Prompt => Copy exactly the lines of the records below, and only those lines, beginning with the line that contains "maximum spin magnetic moment on a single atom: 0.114" and ending with the line that contains "maximum spin magnetic moment on a single atom: 4.169".

_ _ _ _ _ _ _

Simulation summary

Zn3V2O8 in Cmce, Ti substituting for V, 1 in 4
functional: DFT (r2SCAN)
remark: doubtful: the moment doesn't fit the electron count, so bands are partly filled on this k-mesh
total spin moment ms of the cell: 0.891 μB
maximum spin magnetic moment on a single atom: 0.114 μB

PNO in I212121, Si substituting for P, 1 in 12
functional: vdW-DF-C09
total spin moment ms of the cell: 1 μB
maximum spin magnetic moment on a single atom: 0.319 μB

CaTi2O4-type iron(II,III) oxide, P at the O position (site 2 of 3), 1 in 24
functional: HISS
total spin moment ms of the cell: 7 μB
maximum spin magnetic moment on a single atom: 4.169 μB

trigonal NaSrLaF6 in P3, no. 143, O at the F position (next to 8 F, 1 La, 1 Na and 2 Sr), 8.33% O
functional: r²SCAN+D3(BJ)-ATM
total spin moment ms of the cell: 1 μB
maximum spin magnetic moment on a single atom: 0.908 μB

orthorhombic GeGa2O4 in Ama2, no. 40, Sn at the Ga position, 1 in 12
functional: SOGGA
total spin moment ms of the cell: 0.999 μB
maximum spin magnetic moment on a single atom: 0.270 μB

YCuSnS3 in Ama2, Co substituting for Cu, 1 in 6
functional: DFT (r2SCAN)
total spin moment ms of the cell: 2 μB
maximum spin magnetic moment on a single atom: 1.798 μB

stannite-type Cu2HgSnSe4, Be at the Sn position, 1 in 4
functional: r²SCANh
remark: doubtful
total spin moment ms of the cell: 0.243 μB
maximum spin magnetic moment on a single atom: 0.015 μB

scheelite-type BaWO4 in I41/a, Rb substituting for Ba, 1 in 4
functional: EV93
total spin moment ms of the cell: 0.998 μB
maximum spin magnetic moment on a single atom: 0.084 μB

tetragonal Fe2Pt9Ag in P4/mmm, no. 123, neutral Ag vacancy, 48-atom cell
functional: DFT (r2SCAN)
remark: doubtful
total spin moment ms of the cell: 37.71 μB

Cs2PtHgBr6 in I4/mmm, neutral Br vacancy (next to 1 Pt), 30-atom cell
functional: DFT (r2SCAN)
total spin moment ms of the cell: 1 μB
maximum spin magnetic moment on a single atom: 0.411 μB

tetragonal ordered BaZr0.5Ti0.5N2 in P4mm, no. 99, neutral Ba vacancy (14-fold site), 32-atom cell
functional: DFT (r2SCAN)
remark: doubtful: the moment doesn't fit the electron count, so bands are partly filled on this k-mesh
total spin moment ms of the cell: 1.302 μB
maximum spin magnetic moment on a single atom: 0.117 μB

tetragonal HfMoO4 in I41/amd, no. 141, neutral Xe in an interstitial position, 24-atom cell
functional: DFT-PBEsol
total spin moment ms of the cell: 3.914 μB
maximum spin magnetic moment on a single atom: 0.953 μB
Computed values

Task: estimate the HSE06 result for the antimony–silicon complex (Sb(Si)–Si(i)) in Si (remark: Sb_Si–Si_i(+1) is lower with its parts further apart).
Answer: Eb (Sb(Si)^+ + Si(i)^0 -> (Sb(Si)-Si(i))^+, > 0 is attractive) -0.02 eV

Task: estimate the r2SCAN result for a (010) slab of In2Ti2O7 in C2/m (top layer In, then 2 O).
Answer: theoretical surface band gap 3.39 eV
First-principles data

the reaction Ru(CH2CHCH2)2(cod)* + O* → Ru(CH2CHCH2)(cod)* + CH2CHCH2O* on Ru(0001), cod: 1,5-cyclooctadiene by harmonic transition-state theory on r2SCAN+rVV10//rev-vdW-DF2 (remark: the same calculation in rev-vdW-DF2 missed its lab check on barriers; only an estimate, as no saddle converged) -> log10 of the forward rate constant in s⁻¹ (200 °C, per site at unit coverages) -1.9, log10 of the forward rate constant in s⁻¹ (300 °C, per site at unit coverages) 0.6, log10 of the forward rate constant in s⁻¹ (400 °C, per site at unit coverages) 2.4, log10 of the backward rate constant in s⁻¹ (300 °C, per site at unit coverages) -15.1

DFT results

| Crystal | Symmetry | Case | Theory | Remark | E_surf [J m-2] |
|---|---|---|---|---|---|
| (100) TiRh2Sn surface | I4/mmm | 8.2 Å thick | vdW-DF3-opt2 | doubtful: it includes the strain energy of another functional's geometry | 2.0 |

Crystal	Symmetry	Method	Remark	Excess enthalpy over a mechanical mixture of R3̄ Rb₂LuGaBr₆ and R3̄ Rb₂LuGaCl₆ [meV/atom]
Rb2LuGaBr5Cl	P1	PET-OMAD-S (machine-learned potential)	doubtful: the cell and its end members may not have kept one structure	-4.232
triclinic GaLuRb₂Br₃Cl₃	P1	TM	doubtful: it includes the strain energy of another functional's geometry	-3.565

Calculated properties

r2SCAN+rVV10 predicts that an F atom (in F5W; bonded to W; accepting an H bond from O; one of 4 alike) of the adsorbed product of the step O-H* + WF6 → O-WF5* + HF on hydroxyl-covered (0001) face of alpha-Al₂O₃ bearing 15.3 bridged OH groups per square nanometre (coverage = 0.73/nm2) (remark: the product may have lower forms) has a bond length d(F-W) of 1.88 Å, a H···A hydrogen-bond length (accepted from O) of 1.92 Å and a z − z(top heavy atom of the adsorbate-free surface) of 2.5 Å.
First-principles data

When Sc2MoO6 (Pbca, No. 61) is calculated with DFT (r2SCAN), the formation energy is -3.10 eV/atom.
When Mg2CrTiN4 (C2/m, No. 12) is calculated with DFT (r2SCAN) (remark: the magnetic order is undecided), the magnetic moment is 0.25 μB/atom.
We ran r²SCAN+U on Cs4Cu5Al3F24 (C2/m, No. 12) and found that its density is 4.42 g/cm³.
When La2CdS4 (I-42d, No. 122) is calculated with DFT (r2SCAN), the volume is 23.8 Å³/atom.
When CaLaMgTaO6 (P21, No. 4) is calculated with r²SCAN+U, the formation energy is -3.50 eV/atom.
When Au2Sc2SnS4 (Cm, No. 8) is calculated with r²SCAN+rVV10, the formation energy is -1.29 eV/atom.
When Au2RuMoO6 (P3, No. 143) is calculated with PET-OMat, harmonic, on a structure that the potential relaxed and DFT didn't, the lowest optical phonon at Γ (negative if imaginary) by a learned potential is 17 cm⁻¹, the highest phonon at Γ without the LO shift by a learned potential is 931 cm⁻¹, the lowest phonon among the waves that double the cell (negative if imaginary) by a learned potential is 7 cm⁻¹, the most imaginary phonon (negative, or 0 if there is none) by a learned potential is 0 cm⁻¹, the top of the phonon spectrum by a learned potential is 944 cm⁻¹ and the mean phonon frequency by a learned potential is 321 cm⁻¹.
When Fr2RaSrBi2 (Pmc21, No. 26) is calculated with r²SCAN+rVV10, the shear modulus is 8.2 GPa and the Young's modulus is 21.4 GPa.
We ran DFT (r2SCAN) on Pd3InSi4 (Cm, No. 8) and found that its volume is 17.2 Å³/atom.
When AgBiTeSe (R3m, No. 160) is calculated with AFQMC on cohesion (with the RPA's size correction), the cohesive energy by AFQMC is 2.85 eV per atom and the share of the cohesive energy that comes from correlation is 75 %.
When SrTiNb2N5 (Cmcm, No. 63) is calculated with DFT (r2SCAN), the density is 5.50 g/cm³, the energy above competing phases is -12 meV/atom, the cohesive energy is 6.18 eV/atom and the states at Fermi level is 0.19 per eV per atom.
We ran DFT (r2SCAN) on SrV3Si2 (P4/mmm) and found that its magnetic moment is 0.00 μB/atom.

First-principles data

r2SCAN+rVV10 gives MoW₂S₄Se₂ (P3̄m1, #164) a density of states within about 0.2 eV of the Fermi energy of 0.400 states/eV per atom.

DFT-PBEsol predicts that scandium tin oxide (Sc₆Sn₂O) (P3̄m1, #164) has a density of states within about 0.2 eV of the Fermi energy of 1.177 states/eV per atom.

vdW-DF-cx gives palladium niobium selenide (PdNb₂Se₆) (C2/m, #12) ((100) in-plane biaxial strain of -1.5%) a density of states within about 0.2 eV of the Fermi energy of 0.527 states/eV per atom.

DFT (LDA) gives Ti2ZnGa3 (Cmmm) (-0.5% uniaxial strain along [100]) a density of states within about 0.2 eV of the Fermi energy of 0.457 states/eV per atom.

DFT-HSE06 predicts that A15 Nb₃Au has a density of states within about 0.2 eV of the Fermi energy of 1.089 states/eV per atom.

vdW-DF-C09 gives potassium silver sulfide (KAg₃S₂) (R3̄m, #166) a density of states within about 0.2 eV of the Fermi energy of 0.129 states/eV per atom.

DFT (LDA) predicts that barium lead gold arsenide (BaPbAu₂As₂) (P3̄m1, #164) has a density of states within about 0.2 eV of the Fermi energy of 0.171 states/eV per atom.

DFT (LDA) gives the Ir-Ni compound IrNi₇ (Fm3̄m, #225) a density of states within about 0.2 eV of the Fermi energy of 1.883 states/eV per atom, a spin polarisation in the vicinity of the Fermi level of -41.55 % and a largest on-site spin moment of 0.726 μ_B.

mBEEF predicts that Y₂Co₄Si₃P (P4mm, #99) (+2% strain applied along the [110] axis) has a density of states within about 0.2 eV of the Fermi energy of 0.463 states/eV per atom, a spin polarisation in the vicinity of the Fermi level of 34.14 % and a largest on-site spin moment of 0.683 μ_B.

DFT (LDA) gives the La-Pt-Pd-In compound LaPtPdIn₂ (P4/nmm, #129) (remark: doubtful) a density of states within about 0.2 eV of the Fermi energy of 0.686 states/eV per atom.

DFT-HSE06 predicts that magnesium platinum palladium antimonide (MgPt₄PdSb) (P4/mmm, #123) has a density of states within about 0.2 eV of the Fermi energy of 0.243 states/eV per atom.

DFT-PBEsol predicts that NiAg4Al5 (P3m1) (-3% biaxial strain in the (0001) plane, other dimensions held) has a density of states within about 0.2 eV of the Fermi energy of 0.361 states/eV per atom, a strain energy per atom of 23.34 meV/atom and a half-trace of the in-plane stress tensor (compression negative) of -8.709 GPa.

DFT-HSE06 predicts that the Ti-Ta-Ni-Ga compound TiTaNiGa₅ (P4/mmm, #123) (keeping the TiTaNiAl₅ lattice) has a density of states within about 0.2 eV of the Fermi energy of 0.369 states/eV per atom, a spin polarisation in the vicinity of the Fermi level of -16.89 % and a largest on-site spin moment of 1.075 μ_B.

WC gives palladium copper phosphide (Pd₅CuP) (P4/mmm, #123) a density of states within about 0.2 eV of the Fermi energy of 0.547 states/eV per atom.

DFT-r2SCAN predicts that the La-Ir-Sn compound LaIr₂Sn₂ (I4/mmm, #139) (keeping the LaIr₂Ga₂ lattice) has a density of states within about 0.2 eV of the Fermi energy of 0.496 states/eV per atom, a polycrystalline shear modulus in the Voigt-Reuss-Hill approximation of 66.55 GPa, an isotropic Young's modulus in the Voigt–Reuss–Hill (VRH) scheme of 183.5 GPa, a second-order elastic constant C11 of 299.0 GPa, a second-order elastic constant C12 of 189.9 GPa and a second-order elastic constant C13 of 241.5 GPa.

DFT-r2SCAN predicts that the La-Zn-Ga compound LaZnGa (C2/m, #12) has a density of states within about 0.2 eV of the Fermi energy of 0.394 states/eV per atom and an energy difference ΔE with respect to the Imm2 phase of -6.00 meV/atom.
Simulation summary

SevenNet-0 (machine-learned potential) run on cubic Au3NaTe4V in #215 (remark: without LO-TO splitting) finished: top zone-centre optical mode = 191 cm⁻¹
GFN1-xTB (tight binding) run on monoclinic C3Si7 in #8, +2.4% biaxial strain in the (001) plane, other dimensions held finished: energy difference ΔE with respect to the unstrained lattice = 16.41 meV atom⁻¹, ⟨σ∥⟩ (tension positive) = 7.059 GPa
PET-MAD-S 1.6 (machine-learned potential) run on N-Nb2O5 in C2/m, -3.6% biaxial strain in the (001) plane finished: energy difference ΔE with respect to the unstrained lattice = 40.33 meV atom⁻¹, ⟨σ∥⟩ (tension positive) = -12.93 GPa
LAK run on KLaBr4 in P4/mmm finished: formation enthalpy = -2.35 eV atom⁻¹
Formula	Case	Functional	Remark	Dissociation energy at 0 K [eV]
gas-phase dissociation Rh(hfac)(C2H4)2⁺ → Rh(hfac)(C2H4)⁺ + C2H4	hfac: hexafluoroacetylacetonato	ωB97M-V//ωB97X-D3(BJ)	not checked against measurements	1.78
the gas-phase dissociation Zr(O)H⁺ → ZrO⁺ + H	-	ωB97M-V//ωB97X-D3(BJ)	not checked against measurements	2.51
gas-phase dissociation SnH3(NMe2)⁺ → SnH3⁺ + NMe2	-	ωB97M-V//ωB97X-D3(BJ)	not checked against measurements	2.62
the gas-phase dissociation HfCl3(acac)⁻ → HfCl2(acac)⁻ + Cl	acac: acetylacetonato	ωB97M-V//ωB97X-D3(BJ)	not checked against measurements; a ground state's spin is unsure	5.30
gas-phase dissociation Sn(OMe)4⁺ → Sn(OMe)3⁺ + OCH3	-	ωB97M-V//ωB97X-D3(BJ)	not checked against measurements	1.40
dissociation of Ta(OH)⁺ into Ta⁺ and OH in the gas phase	-	ωB97M-V//ωB97X-D3(BJ)	not checked against measurements; a ground state's spin is unsure; an atom's spin-orbit lowering may be too small	5.44
the gas-phase dissociation HfCl2(OtBu)⁺ → HfCl2⁺ + OtBu	-	ωB97M-V//ωB97X-D3(BJ)	not checked against measurements	5.99
gas-phase dissociation GaEtCl⁺ → GaCl + C2H5⁺	-	ωB97M-V//ωB97X-D3(BJ)	not checked against measurements	1.78
the gas-phase dissociation RuF3⁺ → RuF2 + F⁺	-	ωB97M-V//ωB97X-D3(BJ)	not checked against measurements; a ground state's spin is unsure	9.91
gas-phase dissociation CF3Cl⁻ (much stretched) → CF2Cl + F⁻	-	ωB97M-V//ωB97X-D3(BJ)	not checked against measurements	2.31
gas-phase dissociation HfCl2(OiPr)⁻ → HfCl2⁻ + OiPr	-	ωB97M-V//ωB97X-D3(BJ)	not checked against measurements	4.87
the gas-phase dissociation BCl3(SMe2)⁻ (in loosely held pieces) → BCl3⁻ + Me2S	-	ωB97M-V//ωB97X-D3(BJ)	not checked against measurements	1.04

Calculated properties

At the vdW-DF-cx level, HfTiC2 (R-3m) shows a density of electronic states g(E) within roughly 0.2 eV on either side of the Fermi level of 0.148 states/eV per atom. According to DFT-PBEsol, TaNbN₂ (P6̄m2, no. 187) has a density of electronic states g(E) within roughly 0.2 eV on either side of the Fermi level of 0.077 states/eV per atom. At the DFT-PBEsol level, LaNi₂Sn₂ (I4/mmm, no. 139) (at p = 8 GPa) shows a density of electronic states g(E) within roughly 0.2 eV on either side of the Fermi level of 0.758 states/eV per atom. At the DFT-PBEsol level, Ba₂ZrNbO₆ (P4/mmm, no. 123) shows a density of electronic states g(E) within roughly 0.2 eV on either side of the Fermi level of 0.203 states/eV per atom. At the r2SCAN+rVV10 level, CoPtNi₂ (P2/m, no. 10) shows a density of electronic states g(E) within roughly 0.2 eV on either side of the Fermi level of 0.786 states/eV per atom, a Fermi-surface average of v_F of 3.373 10⁵ m/s, a near-E_F spin polarization of -60.08 % and a maximum site-projected spin moment of 2.023 μB. According to WC, TaVRu2 (P4/mmm) (-2.25% biaxial strain in the (001) plane) has a density of electronic states g(E) within roughly 0.2 eV on either side of the Fermi level of 0.832 states/eV per atom and a Fermi-surface average of v_F of 4.056 10⁵ m/s. According to revPBE, Hf₂TiMoSi₄ (Pmmm, no. 47) has a density of electronic states g(E) within roughly 0.2 eV on either side of the Fermi level of 0.597 states/eV per atom. According to DFT-PBE, WCrCuAl₅ (P4/mmm, no. 123) (remark: doubtful) has a density of electronic states g(E) within roughly 0.2 eV on either side of the Fermi level of 0.154 states/eV per atom.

First-principles data

Crystal  Symmetry  experiment  Method  Density [g/cm³]  Energy above competing phases [meV/atom]  Cohesive energy [eV/atom]
Cs3Sb  P63/mmc  Cs3Sb (cubic): density 4.4 g/cm³  r²SCAN+rVV10  4.01  29  1.83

YScPb in I4/mmm, -1.5% biaxial strain in the (001) plane by LDA => density of states within about 0.2 eV of the Fermi energy 1.425 states/eV per atom
S₂V in Pnnm, orthorhombic by r2SCAN => density of states within about 0.2 eV of the Fermi energy 0.237 states/eV per atom, spin polarisation near the Fermi level 72.31 %, maximum atom-resolved spin moment 1.390 μB
NTiW in Pmn2₁, orthorhombic, constrained to the ZrTiN lattice by PBEsol => density of states within about 0.2 eV of the Fermi energy 0.663 states/eV per atom, free-carrier plasma energy averaged over all directions 3.631 eV, orientationally averaged ρλ figure of merit 13.42 10⁻¹⁶ Ω m²
MgW in Cmmm, orthorhombic by WC => density of states within about 0.2 eV of the Fermi energy 0.534 states/eV per atom
AgAl4 in P-6m2, +2% biaxial strain in the (11-20) plane, other dimensions held by PBEsol => density of states within about 0.2 eV of the Fermi energy 0.377 states/eV per atom, elastic strain energy 6.912 meV per atom, average in-plane normal stress (+ tensile, − compressive) 3.275 GPa
Se₂Te₂VW, sheet, constrained to the WMoSe₂Te₂ lattice by PBE => density of states within about 0.2 eV of the Fermi energy 0.515 states/eV per atom
PbSiC2 in Pmm2, at 1.5 GPa by revTPSS => density of states within about 0.2 eV of the Fermi energy 0.305 states/eV per atom, avg. Fermi velocity vF 8.297 10⁵ m/s
MoPtSi₄Ti₂ in Pm, monoclinic, P = 8 GPa by PBEsol => density of states within about 0.2 eV of the Fermi energy 0.472 states/eV per atom
AgPd3Zn4 in R-3m by r2SCAN => density of states within about 0.2 eV of the Fermi energy 0.351 states/eV per atom
GeSiSn₂ in Pmm2, orthorhombic by LDA (remark: doubtful) => density of states within about 0.2 eV of the Fermi energy 0.084 states/eV per atom
delafossite PdCoO2 in R-3m by PBEsol (remark: doubtful) => density of states within about 0.2 eV of the Fermi energy 0.223 states/eV per atom
SbY in P6₃/mmc, hexagonal by LDA => density of states within about 0.2 eV of the Fermi energy 0.197 states/eV per atom, avg. Fermi velocity vF 4.926 10⁵ m/s
As₂Au₂EuK in P-3m1, trigonal by PBEsol (remark: doubtful) => density of states within about 0.2 eV of the Fermi energy 0.860 states/eV per atom, spin polarisation near the Fermi level 81.93 %
γ′-Co₄N by WC => density of states within about 0.2 eV of the Fermi energy 1.360 states/eV per atom, spin polarisation near the Fermi level -81.40 %, maximum atom-resolved spin moment 1.793 μB; vs lab value: Co4N (Pm-3m): ordered moment 1.75 μB (film, for Co, 17 K, polarised neutron reflectivity at 0.5 T)
Y2MnCoO6 in P-6m2 by r2SCAN (remark: not the ground state) => density of states within about 0.2 eV of the Fermi energy 0.368 states/eV per atom, spin polarisation near the Fermi level -86.21 %, maximum atom-resolved spin moment 3.170 μB
VTaO4 in Cmmm, +1.2% uniaxial strain along [001] by PBE (remark: doubtful: the average over energy may be far from the value at the Fermi level itself, and can even change the other way) => density of states within about 0.2 eV of the Fermi energy 0.565 states/eV per atom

_ _ _ _ _ _ _

Task result =>
maximum spin magnetic moment on a single atom: 0.114 μB

PNO in I212121, Si substituting for P, 1 in 12
functional: vdW-DF-C09
total spin moment ms of the cell: 1 μB
maximum spin magnetic moment on a single atom: 0.319 μB

CaTi2O4-type iron(II,III) oxide, P at the O position (site 2 of 3), 1 in 24
functional: HISS
total spin moment ms of the cell: 7 μB
maximum spin magnetic moment on a single atom: 4.169 μB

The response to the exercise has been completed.